== DESCRIPTION OF THE TASK ==
According to the text below about the Supergirl movie, how much did the film take in on its domestic opening weekend?

== TEXT PASSAGE ==
Start of Block

Warner Bros.' new Supergirl movie pulled in $37.1 million on its domestic opening weekend and $62.6 million globally. Those numbers sound like real money until you factor in what comes next: a projected lifetime domestic gross of just $100 million, a global total of $200 to $210 million, and losses estimated between $80 million and $120 million.
That's not a stumble. That's a faceplant in a cape.
The film, which follows Kara Zor-El — Superman's cousin — was supposed to be DC Studios' next major franchise launcher. Instead it became the studio's second catastrophic write-off of 2026. The first was "The Bride," which cratered to $23 million worldwide against a $90 million budget. Two nine-figure bets, two write-offs, same studio, same year.
The reasons were visible long before opening weekend.
The studio's marketing team leaned heavily into an "imperfect punk-rocker" angle for Kara — a deliberate departure from the traditional superhero archetype. Critics described what reached the screen as a "boozy existential crisis," a character written as a messy, perpetually hungover party girl rather than an aspirational hero. Lead actress Milly Alcock, 26, also discussed the character's queer identity in press interviews, framing Kara as bisexual — a choice that drew criticism from conservative and traditional comic fanbases who felt the film was prioritizing identity messaging over story.
Then Alcock made it personal.
Reflecting on online criticism during a press interview, she described her critics as anonymous accounts — people with no profile photo, "Or someone's name and then 'Dad of four, Christian', which is hilarious to me." Her follow-up: "But I mean, whose opinion do you really care about? If you're p---ing the right kind of people off, you're doing OK."
If your movie depends on American families buying tickets, telling Christian fathers their opinions are hilarious is not a marketing strategy. It's a boycott announcement.
Megyn Kelly called Alcock "loathsome" on her streaming show and tied the poor box office directly to the film's aggressive, inauthentic girl-boss narrative. But the backlash wasn't limited to conservatives. Feminist film critic and YouTuber Grace Randolph also voiced frustration — criticizing Alcock's combative press tour and what she saw as a lack of preparation for the role. When you've managed to alienate both conservative families and feminist film critics before opening weekend, the math is already done.

End of Block

== SUPPLIED INFORMATION ==

Start of Block

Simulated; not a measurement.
{"formula": "CrO(PO4)", "space_group": "P-1", "property": "magnetic ordering temperature, exchange couplings and magnons", "method": {"name": "r²SCAN+U+rVV10 (U = 1 eV on Cr) fit to collinear orders' energies, with a classical Monte Carlo", "program": "The DFT code and UppASD 6.0.2", "known_error": "On oxides and fluorides with a U it was mostly too low, and came within a quarter of the measured ordering temperature for 7 of 9 in our first test but only 1 of 11 in a second, where it gave 0.1 to 2 times the measured one, and it was far too high for a ferromagnetic iodide."}, "notes": ["These values belong to the calculated collinear order, which may well not be the real one, and another order would have others.", "The couplings are from the energies of collinear orders, with the relaxed crystal held. 21 runs were made, in cells of up to 56 atoms. The k-meshes have 27 to 54 points.", "The Curie–Weiss temperature is much rougher than an ordering temperature, and can have the wrong sign where couplings compete.", "A coupling's neighbours are the number of such pairs that an atom of its first site has, on average.", "With the same couplings, quantum spins S would have mean-field and Curie–Weiss temperatures (S + 1)/S times as large as these classical ones.", "With a U the couplings and magnons may still be too strong. Classical spins order too low, which can hide that in the temperature.", "An element's sites are numbered as they come in the structure.", "The remaining notes are on the crystal's structure and ground state.", "r²SCAN+U+rVV10 can choose the wrong magnetic order, or give one to a crystal that really has none."], "caution": "Some of these results are doubtful; see the notes after them.", "structure": {"cell": {"a": 5.147, "b": 8.042, "c": 8.753, "alpha": 106.23, "beta": 98.92, "gamma": 90.89}, "sites": [["Cr", "2i", 0.183, 0.2833, 0.4454], ["Cr", "2i", 0.2799, 0.7774, 0.0733], ["P", "2i", 0.1951, -0.0043, 0.8056], ["P", "2i", 0.2719, 0.4226, 0.1533], ["O", "2i", 0.0155, 0.6288, 0.9155], ["O", "2i", 0.0274, 0.8846, 0.2032], ["O", "2i", 0.1202, 0.821, 0.6629], ["O", "2i", 0.1411, 0.4161, 0.6071], ["O", "2i", 0.2325, 0.9469, 0.9636], ["O", "2i", 0.3322, 0.382, 0.3206], ["O", "2i", 0.32, 0.6205, 0.1944], ["O", "2i", 0.37, 0.1476, 0.4864], ["O", "2i", 0.452, 0.0666, 0.7774], ["O", "2i", 0.4589, 0.3264, 0.0487]], "relaxed_in": "r²SCAN+U+rVV10 (U = 1 eV on Cr)", "starting_structure": "a calculated one from the Alexandria database"}, "values": {"curie_temperature_K": 54, "mean_field_temperature_K": 134, "curie_weiss_temperature_K": 134, "model_keeps_the_order": true, "magnon_bandwidth_meV": 66, "mean_spins_with_what_they_induce_μB": {"Cr2": 2.0}, "chief_couplings": [{"pair": "Cr2–Cr2", "distance_Å": 4.78, "neighbours": 1, "J_meV": 4.7}, {"pair": "Cr2–Cr2", "distance_Å": 4.95, "neighbours": 1, "J_meV": 5.7}, {"pair": "Cr2–Cr2", "distance_Å": 4.97, "neighbours": 1, "J_meV": 12.1}, {"pair": "Cr2–Cr2", "distance_Å": 5.01, "neighbours": 1, "J_meV": 10.7}, {"pair": "Cr2–Cr2", "distance_Å": 5.15, "neighbours": 2, "J_meV": 0.7}]}, "ground_state": {"method": "r²SCAN+U+rVV10", "program": "dft", "energy_above_hull_meV_per_atom": 86, "magnetic_order": "ferromagnetic", "kind_of_order_is_decided_in_this_method": false}, "notes_on_the_results": {"notes": ["They are fitted to E = −Σ J e·e over pairs of unit vectors, so a positive J favours parallel spins. There are 7 couplings, out to 8.0 Å, which take in those of longer bonds. Of the couplings, 2 are too small to tell from none, and taken as none. The fit misses the energies by 0.43 meV per spin, where those energies span 34 meV per spin. So large a misfit could hide weak couplings that matter, so the results are rough.", "All of one atom's couplings add up to: Cr2 +34.7 meV.", "In the model this order is stable against every small turn, so no spiral, canting or other order lies lower.", "In one direction its order has next to no stiffness, since its layers or chains are hardly coupled or since couplings cancel, and a lone layer or chain of such spins never quite orders. So the Monte Carlo's figure is only an estimate: the temperature at which the order spreads across the finite sample that was simulated, or across one of its layers. Whether and where the real crystal orders would depend on its anisotropy and on quantum fluctuations, which are left out.", "The magnons are from linear spin-wave theory without anisotropy, and some spins twist almost freely, at least in one direction, so no stiffness is given for the long waves.", "The remaining notes are on the crystal's structure and ground state.", "The crystal's relaxation moved far from the starting structure.", "Another structure of this formula, one from the Materials Project in space group P4/n, lies 49 meV per atom below the crystal.", "The magnetic order is undecided, since the lowest states are too close to rank with confidence.", "In our tests on oxides of tetravalent or pentavalent Cr, so narrow a gap in r²SCAN with a U was typically a quarter of HSE06's. So it may be several times too narrow, though the only one that we could set against measurement was too wide."]}, "run_times": {"this_property": ["r²SCAN+U+rVV10 single point, 21 runs (spin-polarised): from 19 s (28 atoms, 54 k-points) to 1.7 min (56 atoms, 30 k-points) on 16 vCPUs, summing to 16 min.", "UppASD, classical Heisenberg Monte Carlo temperature scan with the model's ground state and spin waves (2 spins and 6 couplings per cell, supercells of some thousands of spins): 44 s on 16 vCPUs (AMD EPYC).", "Together these used 4.4 vCPU-hours."]}}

End of Block

== ANSWER SECTION ==
$37.1 million.